An Authentic Plan of the River St.Laurence from Sillery to the Fall of Montmorenci...



Published 1759, London

Size: 12 7/8" X 18 5/8"


A beautiful rare first state of the depiction of the famous and pivotal battle of the Plains of Abraham that occurred in September 1759 and changed the geopolitical landscape of North America.  It has been said that this plan is “widely considered to be the most important single printed military map in Canadian history.”  It was published in The natural and civil history of the French dominions in North and South America. .. Engraved by T. Jefferys, Geographer to his Royal Highness the Prince of Wales. Part I. Containing a description of Canada and Louisiana. London. by Thomas Jefferys (1719-1771), the leading British cartographer of his era, and who is credited with spearheading London’s ascendency as the world’s premier map centre during the second half of the 18th-century.
As such, Jefferys’ battle plan is one of the first depictions to be printed in London after the successful siege of Quebec that helped bring about the fall of the French forces in North America and thus end the Seven Year’s War
All of the main scenes of action surrounding the British siege are shown, including the abortive attack on Beauport, the British headquarters at Levis and the site of the decisive Battle of the Plains of Abraham.
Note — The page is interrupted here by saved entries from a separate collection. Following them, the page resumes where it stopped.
Simulation summary

* Ce3BaO4Cl4 (P4mm): DFT-PBE ΔE_f -3.0 eV/atom
* AgHgInI6 (C2): DFT-PBE V/N 87 Å^3/atom
* Os2K2O3F9 (R3): r2SCAN+rVV10 ΔE_f -2.1 eV/atom
* Mn2La3LiO9 (P-3c1): r2SCAN+U E_AFM − E_FM at the same geometry -17.1 meV per magnetic atom, shift in FM stabilisation energy relative to antiparallel order for each 1% of volume expansion 1.48 meV per magnetic atom, volume expansion with ferromagnetically aligned spins relative to antiferromagnetically aligned spins 0.18 %, ferromagnetic moment size normalised to that in the antiparallel configuration 1.01
* Pd2Cu5O8 (Immm): DFT-r2SCAN V/N 13 Å^3/atom
* Au3Br2 (Cmcm): r2SCAN+D4 crystallographic density D_x 9.45 g/cm^3, energy above the convex hull of competing phases 54 meV/atom
* SnMgK2S4 (I-4): DFT-HSE06 computed min. direct gap 3.59 eV
* AlLiNa2F6 (Fm-3m): r2SCAN0 V/N 10 Å^3/atom [expt.: AlLiNa2F6 (P21/c): volume 10.65 Å³/atom (diffraction)]
* LiYTe2 (P-3m1): DFT-r2SCAN ΔE_f -1.5 eV/atom
* YNi3Cu2 (P6/mmm): DFT-r2SCAN ΔE_f -0.3 eV/atom
* Ga3Y2 (Cmcm): DFT-r2SCAN V/N 22 Å^3/atom
* kagome SnCo: DFT-PBE crystallographic density D_x 8.61 g/cm^3, energy above the convex hull of competing phases -38 meV/atom, cohesive energy of the solid 4.18 eV/atom, DOS(E_F) 0.49 per eV per atom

Interestingly, each vessel of the British fleet, under the overall command of Admiral Saunders, appears in pictographic form, with the names of each ship labeled.   This battle plan was considered to be the most authoritative geographical depiction of this momentous series of events and was used as the source map for many other publications printed in London.
It is important to note that the British public would have been quite interested in the military events occurring in North America as it was crucial to the outcome of the Seven Year’s War.  Thus, with the fall of Louisboug in 1758 and with the capitulation of Quebec on September 13th 1759, the way was open for Britain to proceed onwards to Montreal and obtain the last bastion of French resistance in North America.  With this decisive victory, North America would become British and western American expansion could commence unimpeded by another European power.
It is also worth noting that the British victory over Quebec rested on their ability to navigate their fleet through one of the most treacherous bodies of water on the St-Laurence River, an area known as the Traverse.  The British were able to accomplish this feet as a result of the surveying efforts of James Cook and Samuel Holland that led to their famous chart A New Chart of the Rivers St-Laurence… published in 1759.
The siege of Quebec, that this plan depicts, is thus a reminder of the events that led to a key moment in North American, and in world history in general, of the18th Century.